About this exercise =
In the blog post about WoW as a hobby, which person is said to have made the point on nordrasil radio that WoW is a hobby rather than a game?

Document passage =
▽

I've been playing a fair few indie games recently, you know on the side of WoW of course i know i complained about firelands being boring when it came out but since then i re-subscribed after watching lawrence, healed a few raids, took on one of the bosses in firelands and yeah. I take it back its very fun however i'm no longer counting WoW as a game. I listened to YoGPoD interveiw on nordrasil radio and lewis raises a good point WoW is a hobby rather than a game, though one could argue that gaming in general is a hobby but WoW it self is a specific hobby seperate from the rest of it, i mean its like Warhammer if you think about it, you pay every now and then to gain more of it you use that time to build your characters up and perfect them, and you have an entertaining social experiance and thats why i think WoW is so popular and good. Its more than a game it has become part of peoples lives, and thats not a bad thing contary to popular belif i hate how people who don't play WoW just call it shit and the only argument they come up with is "Oh its sad it takes over your life blah blah blah" its our fucking lives not yours! And we enjoy it as a hobby why do you care? Though if they have only watched it then can complain its boring because it is boring to watch but don't diss it till you try it. However yeah there are some people who take it way to far and do let it consume their lives you should take it in moderation and enjoy other things to but its fine to have as a hobby and i think more people would accept it if they looked at it as a hobby rather than a game. Oh also most people who say shit like that are CoD addicts and think its too geeky, fucking hypocrites!

△

Data supplied =

▽

Calculated properties

GGA-PBEsol gives alpha-gallium(III) oxide a shear modulus (Hill average) of 94.91 GPa, a Young's modulus (Hill average) of 248.8 GPa, an elastic constant C11 of 383.1 GPa, an elastic constant C12 of 175.8 GPa, an elastic constant C13 of 130.2 GPa and an elastic constant C33 of 341.3 GPa. As measured, Ga2O3 (R-3c) has a Young's modulus of 283.4 GPa (film, (0001) face, nanoindentation). As measured, Ga2O3 (β, C2/m) has a shear modulus of 88 GPa (298 K, Voigt average of measured single-crystal stiffnesses).
rev-vdW-DF2 gives hexagonal Ca3SeC3 (P-6m2, no. 187) (-2.25% axial strain in the [0001] direction) an energy relative to the unstrained cell of 3.851 meV/atom and a uniaxial stress, positive in tension of -2.909 GPa.
GGA-PBEsol predicts that monoclinic SrVP2O8 (C2/m, no. 12) has an elastic Debye temperature of 522.5 K.
r²SCAN gives TaAg2In (P4mm) (on the lattice of ZrAg2In) a density of states within about 0.2 eV of the Fermi level of 0.468 states/eV per atom, a mean Fermi velocity of 5.484 10⁵ m/s, a Drude plasma energy (mean over directions) of 4.579 eV, a Drude plasma energy (in the basal plane) of 4.784 eV, a Drude plasma energy (along c) of 4.137 eV and a resistivity times mean free path, ρλ (mean over directions) of 13.96 10⁻¹⁶ Ω m².
GGA-PBEsol gives In2Ga4AsP3Sb2 (C2) (remark: without LO-TO splitting) a top optical phonon of 326 cm⁻¹.
GGA-PBEsol gives trigonal ordered Cd0.625Hg0.375S (P3m1, no. 156) (biaxially strained by -2% in the (0001) plane) a calculated smallest direct gap of 0.218 eV.
MACE-MPA-0 (machine-learned potential) gives orthorhombic LaHgS2 (Pmma, no. 51) (in the unit cell of LaAuS2) a lowest optical phonon at the zone centre (negative if imaginary) of -101.3 cm⁻¹.
r²SCAN gives orthorhombic TiCuAl (Imma, no. 74) an energy of formation of -0.40 eV per atom.
PET-OMat-S+D3(BJ) (machine-learned potential) predicts that Mg2V2IBr7 (Cm) (remark: not the ground state) has a shear modulus (Hill average) of 11.22 GPa, a Young's modulus (Hill average) of 28.35 GPa, a highest zone-centre vibration of the computed cell of 276.0 cm⁻¹, an energy of mixing from MgVI4 and MgVBr4 in the P2/m structure of 4.745 meV/atom and a Poisson's ratio (Hill average) of 0.263.
HSE predicts that Ba6S5Te (C2/m) has a calculated smallest direct gap of 2.979 eV.
HSE12 gives tetragonal MgAuZn2 (I4/mmm, no. 139) a density of states within about 0.2 eV of the Fermi level of 0.161 states/eV per atom and a mean Fermi velocity of 13.30 10⁵ m/s.
PET-OMAD-S (machine-learned potential) gives Ti6Zn2As (P-62m) an energy of formation of -0.37 eV per atom.
GGA-PBEsol gives rhombohedral NaErSe2 (R-3m, no. 166) a volume of 24.7 Å³ per atom.
HISS+SOC predicts that tetragonal Hf2TaC2N (I4mm, no. 107) has a density of states within about 0.2 eV of the Fermi level of 0.207 states/eV per atom.
r²SCAN predicts that rhombohedral ordered Si0.25Ge0.75 (R3m, no. 160) (biaxially strained by -1.5% in the (0001) plane) has a lowest optical phonon at the zone centre (negative if imaginary) of 58.79 cm⁻¹.
HSE predicts that tetragonal Ir2ZnAl (P4/mmm, no. 123) (remark: without LO-TO splitting) has a top optical phonon of 374 cm⁻¹.
SevenNet-0 (machine-learned potential) gives SrLuAgSe3 (Cmcm) a bulk modulus of 45 GPa.
GGA-PBEsol gives tetragonal CsRbNa2S2 (P4mm, no. 99) a mean electron mass of 0.27 electron masses.
r2SCAN+rVV10 predicts that KNaMg2Sn4O10F2 (C2/m) has an energy of formation of -2.13 eV per atom.
PET-OMat-S (machine-learned potential) predicts that rhombohedral NiAuIn2 (R3m, no. 160) has an elastic constant C11 of 49.80 GPa, an elastic constant C12 of 55.78 GPa, an elastic constant C13 of 68.85 GPa, an elastic constant C33 of 107.7 GPa and an elastic constant C44 of 6.28 GPa.
GGA-PBEsol gives monoclinic In2SiGeO7 (P21, no. 4) a static permittivity of 11.8.
HSE gives trigonal CuScSe2 (P3m1, no. 156) a calculated band gap of 1.72 eV.
GGA-PBEsol gives tetragonal TlInSeI6 (I-4, no. 82) (remark: doubtful) a mean electronic relative permittivity of 11.02 and a long-wavelength refractive index (mean over directions) of 3.320.
PET-OMat-S+D3(BJ) (machine-learned potential) predicts that monoclinic Cs3KAg2P2 (Pm, no. 6) has a shear modulus (Hill average) of 8.68 GPa, a Young's modulus (Hill average) of 22.31 GPa, a Poisson's ratio (Hill average) of 0.285, a longitudinal speed of sound in a polycrystal of 2.514 km/s, a transverse speed of sound in a polycrystal of 1.379 km/s and an elastic Debye temperature of 143.4 K.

△

Exercise solution =
Lewis